I hesitate to call Hold On Now, Youngster... my favorite album of 2008 not only because it's only 13 days into the year, but because I'm still in the phase (that I'm assuming most close observers of popular music and its criticism go through) where I'm wondering why we quantify music based on the year it is released. Not that I'm that torn up about the idea— I voted in Idolator's year-end poll and see me doing so until it ceases existence— but it's higher phrase for me to say that I can't remember the last time I so willfully engrossed myself in an album this quickly.
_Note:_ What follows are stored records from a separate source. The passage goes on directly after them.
Cs3 moved by 0.00407 0.00002 0.01444
O1 -0.00391 -0.00251 0.00015
O2 -0.00160 0.00015 -0.00148
O3 0.00107 0.00208 0.00694
O4 0.00450 0.00106 0.00813
O5 0.00194 0.00247 -0.00372
O6 -0.00184 0.00035 0.00039
O7 0.00016 -0.00180 -0.00134
O8 -0.00209 -0.00199 0.00656
O9 0.00099 -0.00309 -0.00315
O10 0.00025 -0.00023 -0.00086
O11 0.00082 -0.00102 0.00001
O12 0.00041 -0.00184 0.00508
O13 -0.00076 0.00194 -0.00624
O14 0.00002 0.00027 -0.00245
O15 0.00081 -0.00174 0.00102
O16 0.00373 0.00090 0.00104
O17 0.00106 0.00010 -0.00175
O18 0.00124 -0.00270 0.00340
O19 0.00007 0.00081 -0.00140
O20 -0.00024 0.00035 -0.00155
O21 -0.00139 0.00026 0.00512
O22 -0.00176 -0.00132 -0.00394
O23 -0.00279 0.00429 0.00054
O24 -0.00194 0.00441 0.00714
Na1 -0.00041 0.00008 -0.00281
Na2 0.00003 0.00045 0.00103
Na3 -0.00044 0.00039 0.00460
P1 -0.00577 0.00930 0.00052
V1 0.00137 -0.00020 0.00398
V2 -0.00133 -0.00134 0.00292
As1 0.00885 0.01387 0.00546
Nb1 -0.00583 -0.01009 0.00280
Nb2 0.01020 -0.01336 0.00406
Cs1 0.00048 0.00012 0.00221
Cs2 -0.00033 0.00009 0.00141
Cs3 -0.00981 -0.00312 -0.05598
Cs4 -0.00015 -0.00017 0.00398
Cs5 0.00007 0.00013 0.00111
Cs6 -0.00255 0.00414 0.00007
Cs7 0.00060 0.00026 0.00164
Cs8 -0.00263 -0.00313 0.00081
Cs9 0.00038 0.00013 0.00283
Cs10 -0.00003 0.00037 -0.00316
Cs11 -0.00021 -0.00012 0.00255
Cs12 0.00260 -0.00055 -0.00454
Cs13 0.00226 -0.00580 0.00252
Cs14 -0.00124 0.00080 0.00203
Cs15 0.00519 0.00658 0.00230

Cs3 moved by -0.00407 -0.00002 -0.01444
O1 0.00104 0.00136 -0.00060
O2 -0.00145 -0.00002 0.00141
O3 -0.00085 -0.00227 -0.00780
O4 -0.00316 0.00072 -0.00897
O5 0.00008 -0.00002 0.00191
O6 0.00389 -0.00054 -0.00043
O7 -0.00012 -0.00113 0.00138
O8 0.00219 -0.00111 -0.00603
O9 0.00090 0.00128 0.00087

It's funny to me too because I thought I had moved past the phase of my life where I still fell head over heels for twee-leaning stuff like this. That's underselling both Los Campesinos!— mainly because the guitar tones on this album are murderous and because they don't fuck around with shit like trumpets or toddler keyboards from 1987— and albums by twee bands that I probably still like (Boy Least Likely To, Architecture in Helsinki). For the past few years or so I've viewed twee in my rearview mirror, appreciating those albums more as a gateway away from the indie rock I really lived for in high school and into the further reaches of indie as a proper noun (meaning stuff that Pitchfork will bother to review but doesn't sound like Clap Your Hands Say Yeah, i.e. Parts & Labor, Studio, etc.). I guess that's to say I was remembering a band like BLLT more as enablers than artists. I'm not sure if there's really a problem with that (I'm sure there's an assload of "indie" fans who remember the Garden State soundtrack the same way), but either way I was pretty sure I would think new twee would sound nice but ultimately boring.
It would be wrong to say that LC! make twee that isn't boring, because ultimately they're a long way from I'm From Barcelona. But I think what's drawn me so hard to
HONY... is how shrewd and aware of a band they are. They recognize how slippery of a slope it is from playing xylophones and singing "I'll be ctrl-alt-deleting your face with no reservation" to being a clown-ass genre-parody like
Envelopes, a band that plays more rock-inclined twee like LC! but do it with an a smug sense of slacker self-satisfaction that it's almost sad to listen to (I used to ride for this band a few years ago btw [too lazy to dig up thing I wrote for Stylus about them], but listening to their shit now makes me cringe).
Also, and I guess in the end, they appeal to the too self-aware cynic in me. They hit this on "We Are All Accelerated Readers": "The opposite of true love is as follows:/Reality!" It's not a groundbreaking sentiment but one that hits me hard nonetheless, because it's cynical, but also because it operates in a realm of reality that a lot of utopian twee— and, shit, a lot of lovesick indie— seems to choose to ignore. They close the song with, "Since we all became accelerated readers/ we never leave the house," which not only nails college-break life right to the wall (which I guess might date it for some people, but really kills me right now), but also shows that LC! are the type of cynics that feel detached from, and in a way above, their peers (maybe this is emo, but I read it as mature insulation).
I could go on and note a shit ton of cynical and self-aware lyrics ("And woe is me/And woe is you/And woe is us, together" [from, hello, "...And We Exhale and Roll Our Eyes in Unison"] or "When the smaller picture is the same as the bigger picture/ You know you're fucked") but it shows so viscerally in the way they play and sing: with abandon, like punks. And that's a sly and purposeful self-removal from every scene— twee, American indie, British indie, indie-pop— except indie as a hemisphere-wide umbrella. (They say it themselves: "And it's sad that you think that we're all just scenesters/ And even if we were, it's not the scene you're thinking of.")
To be honest I think this reading (or the band themselves) could be seen as snobby or snotty or elitist, but I see a lot of myself in Los Campesinos!, and if that makes me those things too, I'm okay with that. But I think people are gravitating towards them for those very reasons. It's a quizzical and skeptical eye they cast on the world and their peers, but they also care the most, too.